I refer the hon. Member to the reply I gave to him on 20th July 1978.

As reform of the CAP has now been sought for the past 11 years, and as there has been no radical reform at all, as merely an interim observation will the Minister say why it is that the Common Market, when considering the export of more than 14,000 tons of butter to Russia, has only reserved its position on this and not rejected it out of hand? Does not this illustrate the absurdity of the intervention system and also the fact that, if one is outside the Market, not only can one buy cheap food on the world market but there is also a plentiful supply of cheap food from inside the Common Market surpluses?

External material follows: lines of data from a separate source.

Simulation summary

SiMoTa2O8 (space group P-4m2) | PET-OMat-S (machine-learned potential) (remark: without LO-TO splitting) | highest phonon wavenumber at q = 0 (without LO–TO splitting): 690 cm^-1
tetragonal BeSO4 (space group I-4, no. 82), at 8 GPa | DFT (PBE) (remark: without LO-TO splitting) | highest phonon wavenumber at q = 0 (without LO–TO splitting): 1089 cm^-1
cubic NiFe (space group Pm-3m, no. 221) | vdW-DF-cx (remark: without LO-TO splitting) | highest phonon wavenumber at q = 0 (without LO–TO splitting): 214 cm^-1
tetragonal ordered Cd0.25Hg0.25Zn0.5Te (space group I-4, no. 82) | Stillinger-Weber (force field) (remark: without LO-TO splitting) | highest phonon wavenumber at q = 0 (without LO–TO splitting): 264 cm^-1
trigonal ordered In0.5Ga0.5Sb (space group P3m1, no. 156) | DFT (PBEsol) (remark: without LO-TO splitting) | highest phonon wavenumber at q = 0 (without LO–TO splitting): 207 cm^-1
B2 PtAl | MACE-MPA-0 (machine-learned potential) (remark: without LO-TO splitting) | highest phonon wavenumber at q = 0 (without LO–TO splitting): 189 cm^-1
trigonal ordered Cs0.5K0.5I (space group P-3m1, no. 164) | MACE-MPA-0 (machine-learned potential) (remark: without LO-TO splitting) | highest phonon wavenumber at q = 0 (without LO–TO splitting): 111 cm^-1
orthorhombic ZrAlB4 (space group Pmmm, no. 47) | PET-OMat-S (machine-learned potential) (remark: without LO-TO splitting) | highest phonon wavenumber at q = 0 (without LO–TO splitting): 933 cm^-1
trigonal Ta2TiCo9 (space group P-3m1, no. 164) | SevenNet-l3i5 (machine-learned potential) (remark: without LO-TO splitting) | highest phonon wavenumber at q = 0 (without LO–TO splitting): 274 cm^-1
wurtzite AlAs (space group P63mc) | PBE+D3(BJ) (remark: without LO-TO splitting) | highest phonon wavenumber at q = 0 (without LO–TO splitting): 364 cm^-1 [experimental value: AlAs (zinc blende, F-43m): highest zone-centre phonon 363 cm⁻¹ (Raman)]
rhombohedral AlCo (space group R-3m, no. 166) | DFT (PBE) (remark: without LO-TO splitting) | highest phonon wavenumber at q = 0 (without LO–TO splitting): 362 cm^-1
CdO (space group Fm-3m) | DFT (PBEsol) (remark: without LO-TO splitting) | highest phonon wavenumber at q = 0 (without LO–TO splitting): 256 cm^-1 [experimental value: highest zone-centre phonon 262 cm⁻¹ (rocksalt, infrared measurements)]
orthorhombic ordered Si0.5Ge0.5 (space group Amm2, no. 38) | DFT (PBE) (remark: without LO-TO splitting) | highest phonon wavenumber at q = 0 (without LO–TO splitting): 458 cm^-1 [experimental value: Si0.5Ge0.5 (diamond-type random alloy, Fd-3m): highest zone-centre phonon 490 cm⁻¹ (film, 300 K, Raman scattering)]
In3GaAl2N6 (space group P3m1) | MACE-MPA-0+D3(BJ) (machine-learned potential) (remark: without LO-TO splitting) | highest phonon wavenumber at q = 0 (without LO–TO splitting): 768 cm^-1
rhombohedral SrFe2ZrO6 (space group R32, no. 155) | rigid-ion Morse (force field) (remark: without LO-TO splitting) | highest phonon wavenumber at q = 0 (without LO–TO splitting): 848 cm^-1
trigonal TiMoC (space group P3m1, no. 156) | SevenNet-l3i5 (machine-learned potential) (remark: without LO-TO splitting) | highest phonon wavenumber at q = 0 (without LO–TO splitting): 619 cm^-1
B27 TiSi, +3% uniaxial strain along [001], other dimensions held | DFT (PBE) (remark: without LO-TO splitting) | highest phonon wavenumber at q = 0 (without LO–TO splitting): 432 cm^-1
trigonal SnSSe (space group P-3m1, no. 164) | PBE+D3(BJ) (remark: without LO-TO splitting) | highest phonon wavenumber at q = 0 (without LO–TO splitting): 321 cm^-1
tetragonal MgTe3 (space group P-42_1m, no. 113), -3% biaxial strain in the (001) plane, other dimensions held | PET-MAD-S 1.6 (machine-learned potential) (remark: without LO-TO splitting) | highest phonon wavenumber at q = 0 (without LO–TO splitting): 277 cm^-1
rock-salt YAs (space group Fm-3m) | PET-MAD-S 1.6 (machine-learned potential) (remark: without LO-TO splitting) | highest phonon wavenumber at q = 0 (without LO–TO splitting): 180 cm^-1
cubic Ba2TiNbO6 (space group Fm-3m, no. 225) | DFT (PBE) (remark: without LO-TO splitting) | highest phonon wavenumber at q = 0 (without LO–TO splitting): 680 cm^-1
orthorhombic SiS2 (space group Ibam, no. 72), at 2 GPa | PBE+D3(BJ) (remark: without LO-TO splitting) | highest phonon wavenumber at q = 0 (without LO–TO splitting): 621 cm^-1 [experimental value: SiS2 (bulk chain structure of edge-sharing tetrahedra, Ibam) at ambient pressure: highest zone-centre phonon 630 cm⁻¹ (Raman)]
TiSiO4 (space group R-3m) | MACE-MPA-0 (machine-learned potential) (remark: without LO-TO splitting) | highest phonon wavenumber at q = 0 (without LO–TO splitting): 1094 cm^-1
trigonal ordered Cd0.5Zn0.5Te (space group P3m1, no. 156), -0.75% uniaxial strain along [11-20] | bond-order (force field) (remark: without LO-TO splitting) | highest phonon wavenumber at q = 0 (without LO–TO splitting): 226 cm^-1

There could not have been a better or more timely underlining of what my right hon. Friend the Prime Minister said in his speech at the Lord Mayor's banquet, namely, that the crea tion of surpluses in the most costly way imaginable creates with it the problem of how to dispose of them. The obvious way to do it is, first, to see that there are no surpluses, which means hitting at the common support price; secondly, to increase consumption—and here I hope that perhaps the hon. Gentleman will tell some of his colleagues, say in Avon or North Yorkshire, to see that free school milk is available in the schools and, thirdly, to ensure that if we create a surplus we give it at the correct price to the consumers of Europe. There is an awful lot of fuss about a 6½p per lb. subsidy to the United Kingdom on butter but not much of a crisis about 47½ per lb. to the housewives of Russia.

Will my right hon. Friend bear in mind the fact that the capacity of Europe to produce food has by no means been fully tapped at present? Given that, does he think that modifications in the end pricing system will be sufficient? Will it not in fact be necessary for Europe to move towards some form of quotas?

The movement on prices is the first and most important issue. I view a movement on quotas with some degree of suspicion. It seems to me merely to fossilise the existing position. The United Kingdom—as the hon. Member for Macclesfield (Mr. Winterton) said a moment ago—can produce more food by itself. We ought to be encouraging that. To have a quota would merely mean our being kept at our present level of food production while the over-production went on in other countries.

May I thank the Minister for that answer and ask him to clarify the position a little more on milk. If we moved over to a quota system, as has been proposed in various quarters, does the Minister agree that that would penalise those traditional dairy areas in this country where milk should rightly and properly be produced, and that that would be extremely unfair?

One of the things that hon. Members, on whichever side of the House they sit, can be justly proud of is the increase in the productivity capacity of our own agriculture. The industry can produce milk—partly climatically, partly technologically—far better than the majority of the Community. The quota system would discourage any advances that could be made, while encouraging the three-cow or four-cow farm in, say, Bavaria or France—and I have seen them —to go on existing when clearly they should not.

Is my right hon. Friend aware that it is not only anti-Marketeers who are appalled by the wasteful absurdities of the CAP but that newspapers such as The Times and The Guardian, which strongly supported Britain's entry into the Common Market, are now demanding fundamental reforms in the common agricultural policy? Therefore, when the Minister goes to Europe will he make clear to his European colleagues that he is speaking for the British people as a whole.

I am grateful to my right hon. Friend for that. I am also grateful to those newspapers which, four or five years after the rest of us, have come to the correct conclusion.

Does the Minister agree that one way of reforming the common agricultural policy and saving millions of pounds of taxpayers' money would be to abolish the intervention system now operating in Europe? Have the Government put forward proposals that will bring stability to the industry and benefit to the consumers alike?

I have said already that the basic point remains the common price level. I do not mind what mechanism one gets. It is only fair to say that, for example, with potatoes we have for years had our own similar sort of intervention system. That does not worry me, although I agree with the hon. Member that the probability is that if one attacks it at the common price level, one will find what is wrong with the intervention system.